1. Be Open to what comes your way. Nothing is as how you planned it, but as long as you stay open you can learn new ways of doing things and grow.

2. Connecting with others is the entire point of life.  We aren't robots here on earth to complete a task and then move onto another task. The quality of our lives are enriched through connection with others - whether it be a pedestrian crossing the street smiling at you as you stop for them, or the person bagging your groceries.

3. It will be hard before it gets better.  When things fall apart (Pema Chodron) is when you find your own strength.  Going through tough times - whether with the people in our lives or through other challenges - forces us to dig deep and find out who we really are. Without going through the ebb and flows of life, we never get to rise to the occasion to find our voice. I am grateful for all the seasons of my life.

4. Oregon is beautiful. The landscape, the mountains, the farms, and the sky. It is a beautiful place to live. The rain doesn't bother me that much.
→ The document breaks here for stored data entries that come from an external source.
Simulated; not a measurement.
{"formula": "Ba6ZnIn3", "space_group": "P2_1/m", "property": "Bader charges", "method": {"name": "r²SCAN, with Bader's analysis of the density", "program": "our DFT code", "known_error": "In our tests on over 100 crystals, our DFT code's and VASP's mean charges of an element differed by 0.01 e in the median, and by about 0.3 e at most, in perchlorates, where our DFT code's match a calculation with all the electrons."}, "notes": ["Sites are numbered by element in the order of the structure's list, and are given only where an element's atoms differ by 0.05 e or more.", "A Bader charge is not an oxidation state: in a salt it's usually smaller, and in an alloy it also counts how the atoms share the space.", "Our own script averages the atoms' charges, and gives any maximum of the density on a bond between two like atoms of a non-metal or metalloid to those atoms.", "Electrons between the atoms, as in an electride, count as an atom's unless the density has a maximum there."], "caution": "The crystal's structure or ground state is in some doubt; see the notes after the results.", "values": {"mean_charges_e": {"Ba": 0.96, "Zn": -1.47, "In": -1.43}, "charges_of_unlike_sites_e": {"Ba1": 0.99, "Ba2": 1.03, "Ba3": 0.89, "Ba4": 0.87, "Ba5": 0.97, "Ba6": 1.0, "In1": -1.1, "In2": -1.78, "In3": -1.4}, "mean_basin_volumes_Å3": {"Ba": 34.7, "Zn": 44.3, "In": 49.7}}, "structure": {"cell": {"a": 10.496, "b": 5.946, "c": 13.973, "beta": 112.89}, "sites": [["Ba", "2e", 0.0246, 0.25, 0.4214], ["Ba", "2e", 0.2549, 0.25, 0.9929], ["Ba", "2e", 0.3656, 0.25, 0.3606], ["Ba", "2e", 0.3777, 0.25, 0.6475], ["Ba", "2e", 0.6576, 0.25, 0.1739], ["Ba", "2e", 0.8317, 0.25, 0.8465], ["Zn", "2e", 0.5406, 0.25, 0.9096], ["In", "2e", 0.061, 0.25, 0.7161], ["In", "2e", 0.7398, 0.25, 0.5315], ["In", "2e", 0.9812, 0.25, 0.1454]], "relaxed_in": "r²SCAN", "starting_structure": "a calculated one from the Alexandria database"}, "ground_state": {"method": "r²SCAN", "program": "our DFT code", "energy_above_hull_meV_per_atom": 47, "magnetic_order": "ferromagnetic", "kind_of_order_is_decided_in_this_method": false}, "notes_on_the_results": {"notes": ["The remaining notes are on the crystal's structure and ground state.", "The magnetic order is undecided, since the lowest states are too close to rank with confidence. DFT often gives a metal weak moments that the real one lacks, so this one's may not be real."]}, "run_times": {"this_property": ["Our DFT code, r²SCAN single point with Bader charges, 2 runs (20 atoms, 120 k-points, spin-polarised): 2.0 to 2.5 min each on 16 vCPUs (AMD EPYC)."]}}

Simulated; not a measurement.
{"formula": "ZrTiZn6", "space_group": "P-6m2", "property": "Bader charges", "method": {"name": "r²SCAN, with Bader's analysis of the density", "program": "our DFT code", "known_error": "In our tests on over 100 crystals, our DFT code's and VASP's mean charges of an element differed by 0.01 e in the median, and by about 0.3 e at most, in perchlorates, where our DFT code's match a calculation with all the electrons."}, "notes": ["A Bader charge is not an oxidation state: in a salt it's usually smaller, and in an alloy it also counts how the atoms share the space.", "Our own script averages the atoms' charges, and gives any maximum of the density on a bond between two like atoms of a non-metal or metalloid to those atoms.", "Electrons between the atoms, as in an electride, count as an atom's unless the density has a maximum there."], "structure": {"cell": {"a": 5.722, "c": 4.309}, "sites": [["Zr", "1a", 0, 0, 0], ["Ti", "1d", "1/3", "2/3", 0.5], ["Zn", "3j", 0.5024, 0.4976, 0], ["Zn", "3k", 0.8232, 0.1768, 0.5]], "relaxed_in": "r²SCAN", "starting_structure": "a calculated one from the Alexandria database"}, "values": {"mean_charges_e": {"Zr": 1.34, "Ti": 1.27, "Zn": -0.44}, "mean_basin_volumes_Å3": {"Zr": 14.7, "Ti": 11.6, "Zn": 16.0}}, "ground_state": {"method": "r²SCAN", "program": "our DFT code", "energy_above_hull_meV_per_atom": 36, "magnetic_order": "none"}, "run_times": {"this_property": ["Our DFT code, r²SCAN single point with Bader charges (8 atoms, 972 k-points): 39 s on 4 vCPUs (AMD EPYC)."]}}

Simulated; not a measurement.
{"formula": "CuMg2O3", "space_group": "C2/m", "property": "magnetic ground state among collinear orders", "method": {"name": "r²SCAN", "program": "dft", "known_error": "On insulators without a U in our tests, it told rightly whether a magnet has a net moment or is an antiferromagnet in 124 of 135, missed measured ordered moments by 0.4 μB on average, and gave an order to 9 of 22 that really have none. Its competing phases and elements may have used one too. Put on one zero, their energies agreed within 0.13 meV per atom in nine of ten, but about one magnetic run in fifty ended in another state."}, "notes": ["The moments are spins alone, and a site's is that within a sphere whose radius is about 0.4 of its atom's shortest bond.", "A label such as O2 counts that element's sites, in the structure's order."], "caution": "Some of these results are doubtful; see the notes after them.", "values": {"magnetic_order": "antiferromagnetic", "kind_of_order_is_decided_in_this_method": true, "net_moment_μB_per_formula_unit": 0.0, "site_moments_μB": {"Cu": [0.59, -0.59], "O2": [0.06, -0.06]}, "list_of_orders_from_another_structure_or_filling": [{"order": "parallel spins", "energy_meV_per_magnetic_atom": 0}, {"order": "spins opposed in none of the Cu–Cu pairs at 2.98 Å, none at 4.18 Å and all at 5.16 Å", "energy_meV_per_magnetic_atom": 8.9}, {"order": "spins opposed in all of the Cu–Cu pairs at 2.98 Å, none at 4.18 Å and half at 5.16 Å", "energy_meV_per_magnetic_atom": 17.6}, {"order": "spins opposed in half of the Cu–Cu pairs at 2.98 Å, none at 4.18 Å and 3/4 at 5.16 Å", "energy_meV_per_magnetic_atom": 23}, {"order": "the ground state's order (spins opposed in half of the Cu–Cu pairs at 2.98 Å, all at 4.18 Å and half at 5.16 Å)", "energy_meV_per_magnetic_atom": 75}]}, "structure": {"cell": {"a": 9.27, "b": 4.115, "c": 3.043, "beta": 102.52}, "sites": [["Cu", "2a", 0, 0, 0], ["Mg", "4i", 0.3323, 0, 0.3323], ["O", "2b", 0, 0.5, 0], ["O", "4i", 0.1732, 0, 0.7184]], "relaxed_in": "r²SCAN", "starting_structure": "a calculated one from the Open Quantum Materials Database"}, "ground_state": {"method": "r²SCAN", "program": "dft", "energy_above_hull_meV_per_atom": 60}, "notes_on_the_results": {"notes": ["By their coarse meshes of k-points, the list's energies can be several meV off.", "The runs in the list of orders had another structure, spin state or filling of the orbitals than the ground state, so their energies don't measure the coupling of its spins.", "The crystal's relaxation began in space group Immm with 6 atoms in the primitive cell, and didn't keep that symmetry.", "Spins are opposed in half of the Cu–Cu pairs at 3.04 Å and in all at 4.12 Å. The pairs that O bridges at over 140° are Cu–O–Cu at 4.12 Å (180°), all opposed.", "This is the lowest state found from nine collinear starts. The list's distances and energies, per Cu, are from rougher runs with fewer k-points, on the structure to which parallel spins first relaxed. With the two compared states relaxed and with the full k-points, this state lies 81 meV per Cu below parallel spins. The list leaves out further states, from +27 up.", "This order ends lower than in the list, after a relaxation that strains the crystal by up to 7.3% and shifts atoms by up to 0.14 Å.", "Parallel spins gain 88 meV per Cu by a distortion that changes the crystal's symmetry, to which an opposed order led, and the comparison allows for that.", "Without a U, the gap in r²SCAN of a compound with moments on an open d shell can be several times too narrow."]}}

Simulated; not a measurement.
{"formula": "CdInPS", "space_group": "R3m", "property": "vacancy", "of": {"defect": "P vacancy", "charge": 0}, "method": {"name": "r²SCAN+rVV10 supercell, relaxed in a fixed cell", "program": "dft", "known_error": "In 25 pure metals the vacancy's energy was 0.3 eV from the measured one on average and up to 1.1 eV off, and five vacancies other than O's in compounds with a gap were 0.2 to 1.1 eV too low; no alloy or metallic compound was checked, and of magnetic compounds only two oxides, whose O vacancies were 0.3 and 0.9 eV too high."}, "notes": ["It is in a supercell of 64 atoms that repeats every 11.7 Å.", "In the compound the chemical potential of P is at most its element's, and wherever it is lower, the vacancy costs less by as much.", "Only the neutral defect was calculated, though in a crystal with a gap a charged one may cost less.", "The remaining notes are on the crystal's structure and ground state.", "The gap in r²SCAN+rVV10 is typically 20 to 30% too narrow, by our tests."], "values": {"formation_energy_with_its_atom_put_in_its_element_eV": 3.0, "the_same_with_no_atom_moved_eV": 3.28, "element_as": "black P (space group Cmce; measured enthalpies usually start from red P or else from white P, which lies higher)", "change_of_net_moment_muB": 1.0}, "structure": {"cell": {"a": 4.148, "c": 20.371}, "sites": [["Cd", "3a", 0, 0, 0], ["In", "3a", 0, 0, 0.4966], ["P", "3a", 0, 0, 0.1242], ["S", "3a", 0, 0, 0.6208]], "relaxed_in": "r²SCAN+rVV10", "starting_structure": "a calculated one, made by putting other elements into a structure from the Materials Project or the Crystallography Open Database and relaxing it with the learned potential PET-OMat"}, "ground_state": {"method": "r²SCAN+rVV10", "program": "dft", "energy_above_hull_meV_per_atom": 12, "magnetic_order": "none"}, "notes_on_the_results": {"notes": ["The energy with no atom moved is rough, since it adds the gain by relaxing as found on the relaxation's coarser k-points. In the unrelaxed cell, electrons or holes crowd the bands, for which our own rough estimate has taken 0.22 eV off. Without such corrections, relaxing gains 0.47 eV.", "Relaxing moves the nearest atoms: 3 In by 0.39 Å inwards; 1 Cd by 0.55 Å outwards. The distances that shorten by 0.4 Å or more, to under 3.6 Å, are 3 In–In from 4.15 to 3.46 Å.", "The crystal's gap in r²SCAN+rVV10 is 1.14 eV, and the vacancy leaves 1.0 electrons in levels about 0.1 eV under the conduction band. In so small a cell, the vacancy's energy can lie 0.5 eV from a lone one's.", "The final run's finer k-points raised the vacancy's energy by 0.10 eV, which is included. A learned potential (PET-OMat) gave DFT its first guess. It also pushed the atoms around this vacancy to look for other minima, and the lowest that it reached in that way led DFT to a higher form. From the undistorted crystal, DFT reached the same energy. Also relaxed: the same site from a pushed guess, 0.11 eV higher (its largest move is Cd's 0.39 Å, its shortest new contact is Cd–In at 3.53 Å and its highest filled level lies about 1.0 eV above the valence band)."]}, "run_times": {"this_property": ["The learned potential PET-OMat, relaxations of a supercell with a vacancy (63 atoms, 1 defect position): 36 s on 16 vCPUs (Intel Xeon).", "r²SCAN+rVV10 relaxation in a fixed cell, 7 runs (4 k-points): from 10 s (63 atoms, 5 steps) to 32 s (63 atoms, spin-polarised, 2 steps) on 16 vCPUs, summing to 2.3 min.", "r²SCAN+rVV10 single point, 9 runs (63 atoms, spin-polarised): from 11 s (4 k-points) to 1.8 min (3×3×3 k-mesh) on 16 vCPUs, summing to 4.8 min.", "r²SCAN+rVV10 single point (4 atoms, 432 k-points): 8 s on 4 vCPUs (Intel Xeon).", "r²SCAN+rVV10 single point (4 atoms, 64 k-points): 5 s on 4 vCPUs (Intel Xeon 6975P-C).", "Together these used 2.1 vCPU-hours.", "Its runs, timed or not, include those on the perfect crystal, but not any shared ones behind its element's energy."]}}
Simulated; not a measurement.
{"formula": "C26H26O8", "space_group": "P-1", "property": "band gap", "method": {"name": "HSE06, without phonons or spin–orbit coupling, but for the values that name the coupling", "program": "dft", "known_error": ""}, "notes": ["Coordinates of k are in the reciprocal axes of the conventional cell."], "structure": {"cell": {"a": 5.835, "b": 8.534, "c": 10.96, "alpha": 94.16, "beta": 97.11, "gamma": 94.29}, "sites": [["C", "2i", 0.0199, 0.0421, 0.1267], ["C", "2i", 0.0254, 0.0758, 0.2627], ["C", "2i", 0.1485, 0.8981, 0.9542], ["C", "2i", 0.1714, 0.9402, 0.0804], ["C", "2i", 0.2398, 0.6076, 0.1228], ["C", "2i", 0.2767, 0.4506, 0.1353], ["C", "2i", 0.2782, 0.6541, 0.4702], ["C", "2i", 0.3276, 0.4736, 0.7759], ["C", "2i", 0.379, 0.8937, 0.1603], ["C", "2i", 0.3642, 0.3164, 0.7868], ["C", "2i", 0.4186, 0.7253, 0.1629], ["C", "2i", 0.492, 0.4097, 0.1866], ["C", "2i", 0.4878, 0.7711, 0.5043], ["H", "2i", 0.0412, 0.7701, 0.6112], ["H", "2i", 0.0666, 0.8202, 0.4317], ["H", "2i", 0.07, 0.6393, 0.0861], ["H", "2i", 0.136, 0.3601, 0.1083], ["H", "2i", 0.1597, 0.5059, 0.7366], ["H", "2i", 0.2732, 0.598, 0.3768], ["H", "2i", 0.2681, 0.8221, 0.9173], ["H", "2i", 0.2763, 0.5608, 0.5333], ["H", "2i", 0.2279, 0.2241, 0.7547], ["H", "2i", 0.3537, 0.2886, 0.4982], ["H", "2i", 0.4899, 0.8624, 0.4395], ["H", "2i", 0.5175, 0.287, 0.1997], ["H", "2i", 0.489, 0.8283, 0.5968], ["O", "2i", 0.035, 0.7841, 0.7053], ["O", "2i", 0.0644, 0.727, 0.4783], ["O", "2i", 0.0794, 0.9777, 0.3346], ["O", "2i", 0.4847, 0.0021, 0.7836]], "relaxed_in": "r²SCAN+rVV10", "starting_structure": "a measured one from the Crystallography Open Database"}, "values": {"band_gap_eV": 3.9, "gap_type": "direct", "valence_top_at": "zone-boundary point k = (0.5, −0.5, 0)", "conduction_bottom_at": "zone-boundary point k = (0.5, −0.5, 0)", "least_direct_gap_eV": 3.9, "band_gap_with_spin_orbit_eV": 3.9}, "ground_state": {"method": "r²SCAN+rVV10", "program": "dft", "energy_above_hull_meV_per_atom": 181, "band_gap_eV": 2.9, "magnetic_order": "none"}, "notes_on_the_results": {"notes": ["Spin–orbit coupling doesn't change the gap in r²SCAN on this structure, and so is taken not to change HSE06's.", "The remaining notes are on the crystal's structure and ground state.", "Its volume ends 9% smaller than in the measured structure from which it began. The calculation leaves out thermal and zero-point expansion."]}, "run_times": {"this_property": ["HSE06 single point with band energies (60 atoms, 24 k-points, bands at 4 k-points): 31 s on 32 vCPUs (Intel Xeon).", "r²SCAN single point, 2 runs (60 atoms): 7 s (24 k-points) and 13 s (84 k-points) on 16 vCPUs (AMD EPYC).", "r²SCAN single point with band energies, 3 runs (60 atoms, 24 k-points): from 9 s (bands at 15 k-points) to 22 s (bands at 111 k-points) on 16 vCPUs (AMD EPYC), summing to 45 s.", "r²SCAN+SOC single point with band energies (60 atoms, 24 k-points, with a search for the band edges over many further k-points): 21 s on 16 vCPUs (AMD EPYC).", "Together these used 39 vCPU-minutes.", "Of these, the runs added for a study of the band edges with spin–orbit coupling (methods run: r²SCAN, r²SCAN+SOC) used 23 vCPU-minutes.", "A calculation may also rest on runs that weren't added for it."]}}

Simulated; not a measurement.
{"formula": "Ag3RhCl6", "space_group": "P2_1/c", "property": "electric field gradients and quadrupole couplings", "method": {"name": "r²SCAN", "program": "dft", "known_error": "In our tests on 74 crystals, 83 quadrupole couplings of various elements lay typically 10% from the measured ones, and within 25% four times in five, though small ones can be far off."}, "notes": ["The gradients are for atoms at rest. Vzz is the tensor's principal value of largest size. A coupling is the size of eQVzz/h, for the isotope's tabulated quadrupole moment Q (Stone, IAEA, INDC(NDS)-0833, 2021). A site's number counts its element's sites in the structure's order.", "The remaining notes are on the crystal's structure and ground state.", "r²SCAN puts Cu's and Ag's filled d levels too high, so such a compound's gap is typically 1 to 2 eV too narrow, and can close."], "structure": {"cell": {"a": 6.543, "b": 6.718, "c": 11.736, "beta": 124.37}, "sites": [["Ag", "2a", 0, 0, 0], ["Ag", "4e", 0.2677, 0.0754, 0.742], ["Rh", "2d", 0.5, 0, 0.5], ["Cl", "4e", 0.1453, 0.058, 0.2752], ["Cl", "4e", 0.2645, 0.6732, 0.0622], ["Cl", "4e", 0.4156, 0.2022, 0.0735]], "relaxed_in": "r²SCAN", "starting_structure": "a calculated one from the Alexandria database"}, "values": {"sites": {"Ag1": {"Vzz_1e21_V_per_m2": 3.51, "asymmetry": 0.08}, "Ag2": {"Vzz_1e21_V_per_m2": -4.75, "asymmetry": 0.5}, "Rh": {"Vzz_1e21_V_per_m2": -0.31, "asymmetry": 0.62}, "Cl1": {"Vzz_1e21_V_per_m2": 16.0, "asymmetry": 0.46, "Vzz_axis": "towards a neighbouring Rh", "isotope": "35Cl", "quadrupole_coupling_size_MHz": 31.7, "highest_NQR_line_MHz": 16.4}, "Cl2": {"Vzz_1e21_V_per_m2": 17.1, "asymmetry": 0.46, "Vzz_axis": "towards a neighbouring Rh", "isotope": "35Cl", "quadrupole_coupling_size_MHz": 33.7, "highest_NQR_line_MHz": 17.4}, "Cl3": {"Vzz_1e21_V_per_m2": 18.4, "asymmetry": 0.35, "Vzz_axis": "towards a neighbouring Rh", "isotope": "35Cl", "quadrupole_coupling_size_MHz": 36.4, "highest_NQR_line_MHz": 18.5}}}, "ground_state": {"method": "r²SCAN", "program": "dft", "energy_above_hull_meV_per_atom": 14, "magnetic_order": "none"}, "notes_on_the_results": {"notes": ["By Löwdin's projections, Cl1's p orbital along the axis of Vzz holds 1.64 electrons, and the two across it 1.91 each on average; Cl2's p orbital along the axis of Vzz holds 1.63 electrons, and the two across it 1.91 each on average; Cl3's p orbital along the axis of Vzz holds 1.62 electrons, and the two across it 1.92 each on average. These counts move charge from anions to cations, so they compare only between sites with like neighbours, and to about 0.03 electron. In our tests such counts followed large changes of a gradient, but not always those of about 10%."]}, "run_times": {"this_property": ["r²SCAN single point with electric field gradients (20 atoms, 96 k-points): 21 s on 16 vCPUs (Intel Xeon).", "r²SCAN single point (20 atoms, 96 k-points): 25 s on 16 vCPUs (Intel Xeon).", "Together these used 12 vCPU-minutes."]}}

I remember when my husband and I first met - my moods used to be dictated by the weather. If it was raining out, I felt dreary. If it was nice out, I was cheerful.  I learned through the years to not rely on the weather to dictate my feelings about the world. That same rule applies to everything. If something doesn't go my way, I won't be devastated by it.

5. Lastly, your home is where you are.  Sometimes I wonder what things would be like if I were still in New Jersey.  I wonder if I would have eventually quit my New York City job, if I would have continued to teach Pilates on the weekend, if I would have kept the same friends. The list goes on, but I don't ruminate on it for too long because home is where you make it.  You can choose to see all the bad things in your life, or you can see all the good - the neighbor who smiled at you today, the lonely penny you found and took the time to pick up, or the great parking spot you scored in the pouring rain.  It's not so much where you live that matters, but it's the outlook on life.  Your home is where you make it.

This year has truly been a journey of ups and downs, but I have made many friends along the way and am grateful for everything, all of it.